Ambitious initiatives like the OECD’s base erosion and profit shifting project is a step in the right direction, added Bean. The OECD recently published proposals for global reform of international tax rules to thwart aggressive tax planning by multinational companies. One of its proposals calls for country-by-country reporting, which will require companies to reveal where they really earn their revenues, hold their assets, employ people, and book their profits. “For the first time, beginning in 2018, we’re going to be able to get information by multinational corporations about where their economic activity is, and where they are actually paying taxes,” noted Bean.

But much more can be done, said Brian Arnold, senior advisor to the Canadian Tax Foundation. The co-editor of the Bulletin for International Taxation suggests public naming and shaming may be a partial solution. Tougher legislation to “alter the risk-reward analysis” that taxpayers conduct when deciding whether to engage in tax avoidance, better enforcement by tax authorities, and courts who “purposively view transactions realistically” would go a long way to controlling tax avoidance, added Arnold. “If you want multinationals and wealthy individuals to pay more tax, the government has the means that are available to make them do that,” said Arnold. “They are the ones who draft and pass legislation, or not, as the case may be. They are the ones who appoint judges. They are the ones that provide resources for tax administration and justice. So if you want to blame somebody, blame the governments. They are not acting to deal with this problem.”

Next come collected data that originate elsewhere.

monoclinic ordered Sn0.1Si0.7Ge0.2 in Cm, No. 8
functional: r²SCAN
volume per atom: 21.9 Å³/atom

rhombohedral AlFeB2O6 in R-3, No. 148
functional: r²SCAN
remark: not the ground state
net magnetization: 0.50 Bohr magnetons per atom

It might however be time to think outside the box, suggested Tassos Lagios, the managing partner of the accounting and advisory group Richter. Perhaps the solution to the conundrums that tax competition pose is to forget about taxing corporations, said Lagios. “Unfortunately business has changed so significantly over the last 10 to 20 years that tax laws have not adapted quick enough to address this, and therefore creating this conflict,” said Lagios.

In the meantime, however, countries are grappling with the dilemmas forged by tax competition. Germany and other larger European nations cannot afford to lower tax rates, said Katharina Becker, head of the International Tax Division of the Federal Academy of Finance in the Federal Ministry of Finance in Berlin. “In Europe we have smaller countries that favour tax competition because they benefit from it while larger countries favour tax harmonization,” said Becker. “We haven’t come to an agreement in Europe, and I don’t see a compromise in the near future.”

Ambitious international effort to rewrite tax rules at risk

An ambitious international effort calling for a coordinated approach to rewrite global tax rules over profit shifting risks being undermined by the number of growing countries that are unilaterally introducing significant tax reforms, warn tax experts.

The Paris-based Organisation for Economic Co-operation and Development (OECD), backed by the G20 Finance Ministers, proposed in July 2013 a sweeping series of proposals that take aim at aggressive international tax planning by multinational companies in the wake of intense political scrutiny and public outcry over the likes of Apple Inc., Google Inc. and Starbucks moving billions of profits out of higher-tax countries into low or no-tax jurisdictions.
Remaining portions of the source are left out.